Here in the midwest, we're a little quieter.
The Food Table here at work is slowly gathering its bounty of cookies, brownies, crackers, pulled pork, and the inevitable and painfully delicious paczkis. Painful is an understatement with paczkis...they're tasty, sure...
bavarian cream, apple, cherry, berry, prune, lemon, chocolate, creamcheese, kitchensink fillings....
ganache, powdered sugar, plain toppings....
but eat just one and it will sit in your belly like a stone, leaving the eater to waddle around the remainder of the day like a yard or two of cement got wedged in there.

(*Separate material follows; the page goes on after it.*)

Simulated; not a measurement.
{"series": "On bare amorphous Al₂O₃, one Al atom takes one CH₃COO after another", "what_changes": "their number", "about": "These values are gathered from the members' own records, and the series may have further members that aren't given here. A pair of members is compared in the methods that have both. The methods disagree on it if two put it in opposite orders, each by more than any stated margin, and it's otherwise too close to tell if one is within that margin. Signs are counted likewise. A percentage is null where the mean size is within the margin. Agreement between methods doesn't show that they're right.", "quantities": [{"quantity": "the energy to take up the last ligand from its acid, in eV", "methods_and_checks": ["A model of a step in thermal atomic layer etching. Materials and reagents are varied systematically, so this pair needn't be a known or workable etch. Each value is the energy of its equation's right side less the left, so a large positive one is a very unfavourable step. What isn't in square brackets is a gas. Each gas is the one written molecule, though some would condense or form dimers, as those of Al and Ga do strongly. Plane-wave PAW DFT, with no zero-point terms. Learned potentials proposed the structures, r²SCAN+rVV10 converged them, and any other method is a single point on those. RPBE has no dispersion term, so can put a state that dispersion binds, as it does a large adsorbed molecule, far too high. This sort missed our check against whether acetylacetone etches oxide powders continuously, a little or not at all, which tests only an order. Over 9 cases, the energy of an atom's whole removal from one flat face in r²SCAN+rVV10 put 7 of 20 like pairs (35%) in the measured order, where the mark was 75% and chance gives 50%. So these energies alone don't tell which oxides an acid etches. No other acid was tested. Split afterwards, 4 of 6 pairs of one valence were right, but only 3 of the other 14. The likely reason is that these energies lack the entropy of the gas that is used up, and so favour a metal that takes more ligands. With two or more ligands on the atom, one search alone can miss a far lower form. On matching slabs of Hf and Zr compounds, its summed uptakes agreed within about 0.2 eV for one ligand, but with more they differed by 0.6 to 1.5 eV in 10 of 38 pairs. With a deeper search on both, 10 of 64 pairs still differed by 0.5 to 3.0 eV."], "members": [{"member": "1", "note": "[surface] + CH₃COOH → [Al with 1 CH₃COO, 1 H]. Its own record lists a doubt.", "r²SCAN+rVV10": -2.88, "HSE06-D3(BJ)": -2.79, "rev-vdW-DF2": -2.56, "RPBE": -1.78, "ωB97M-V": -2.83}, {"member": "2", "note": "[Al with 1 CH₃COO, 1 H] + CH₃COOH → [Al with 2 CH₃COO, 2 H]. With 2 CH₃COO, 1 of the surface's own O has changed site. That state's energy includes this, on which the methods can differ much. Its own record lists a doubt.", "r²SCAN+rVV10": -2.87, "HSE06-D3(BJ)": -2.76, "rev-vdW-DF2": -2.71, "RPBE": -1.98, "ωB97M-V": -2.83}, {"member": "3", "note": "[Al with 2 CH₃COO, 2 H] + CH₃COOH → [Al with 3 CH₃COO, 3 H]. With 2 CH₃COO, 1 of the surface's own O has changed site. That state's energy includes this, on which the methods can differ much. With 3 CH₃COO, 1 of the surface's own O has changed site. That state's energy includes this, on which the methods can differ much. Its own record lists a doubt.", "r²SCAN+rVV10": -1.6, "HSE06-D3(BJ)": -1.42, "rev-vdW-DF2": -1.3, "RPBE": -0.36, "ωB97M-V": -1.61}], "agreement": {"margin": 0.03, "all methods but RPBE": {"on_each_member's_sign": {"agree": 3, "disagree": 0}, "on_each_pair's_order": {"agree": 2, "disagree": 0, "too_close_to_tell": 1}}, "all methods": {"on_each_member's_sign": {"agree": 3, "disagree": 0}, "on_each_pair's_order": {"agree": 2, "disagree": 0, "too_close_to_tell": 1}}, "HSE06-D3(BJ) against r²SCAN+rVV10": {"on_each_member's_sign": {"agree": 3, "disagree": 0}, "on_each_pair's_order": {"agree": 2, "disagree": 0, "too_close_to_tell": 1}, "mean_difference": 0.127, "mean_absolute_difference_as_percent_of_the_mean_size": 5.2, "mean_absolute_difference_in_changes_between_members_as_percent_of_their_mean_size": 7.0}, "rev-vdW-DF2 against r²SCAN+rVV10": {"on_each_member's_sign": {"agree": 3, "disagree": 0}, "on_each_pair's_order": {"agree": 2, "disagree": 0, "too_close_to_tell": 1}, "mean_difference": 0.26, "mean_absolute_difference_as_percent_of_the_mean_size": 10.6, "mean_absolute_difference_in_changes_between_members_as_percent_of_their_mean_size": 12.5}, "ωB97M-V against r²SCAN+rVV10": {"on_each_member's_sign": {"agree": 3, "disagree": 0}, "on_each_pair's_order": {"agree": 2, "disagree": 0, "too_close_to_tell": 1}, "mean_difference": 0.0267, "mean_absolute_difference_as_percent_of_the_mean_size": 1.4, "mean_absolute_difference_in_changes_between_members_as_percent_of_their_mean_size": 4.7}, "RPBE against r²SCAN+rVV10": {"on_each_member's_sign": {"agree": 3, "disagree": 0}, "on_each_pair's_order": {"agree": 2, "disagree": 0, "too_close_to_tell": 1}, "mean_difference": 1.08, "mean_absolute_difference_as_percent_of_the_mean_size": 43.9, "mean_absolute_difference_in_changes_between_members_as_percent_of_their_mean_size": 27.3}}}]}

Tomorrow my Catholic friends will come to work with ash crosses on their foreheads, and we'll all remember why we ate like pigs the day before..."Ashes...and it's Wednesday...OH!...that's why I woke up with a carb hangover this morning!"
Come to think of it, I do have a string or two of cheap Mardi Gras beads in my bottom drawer...maybe I'll tell the guys they can earn them by taking off their shirts....
What are you doing for Mardi Gras today?
9 Comments:
Temps up to 42. For Mardi gras: I am wondering if I should roll around in the snow and mud, like the dogs are doing. Probably more fun if you have a built in fur coat. Maybe it is just easier to make a snowman...
You made me hungry. What Mardi gras? Just kidding.
I'll be visiting the dentist! Maybe he'll give me some beads for a flash.
Dang! I forgot to get my annual lard and sugar hookup!
My brother had a theory that ashes gave him zits.
Many, many lifetimes ago, a wonderful person and I sucked on nitrous balloons on a balcony over the French Quarter and laughed until we couldn't even recognize each other. To celebrate, I am holding my breath for as long as I can, until voices begin to sound staccato. And, for the record, I never asked anyone to show me anything for beads. That's because, at least, I could wear the beads around my neck.
Happy Gras.
1. Downloaded a hysterical mardis gras picture and posted it on my blog.
2. Went to The Portly Villager (in honor of Fat Tuesday) and ate a lot of food, drank two beers, and went to see "Ghost Rider".
Woo hoo!
- M
wow - I had forgotten entirely that it was Mardi Gras, yesterday - despite there being beads on the table when I went out for lunch with some coworkers.
believe it or not, I have never had a paczki. always wanted one, but since we 1) weren't polish, and 2) my parents would have died rather than bring a box or bag of them into the house. I don't recall EVER eating doughnuts, as a kid.
I do remember the signs in front of Farmer Jack's advertising "Paczki Day!
I kinda forgot about it! Heck, I had a hamburger and then went to choir but we did sing a Gospel number...does that count?!!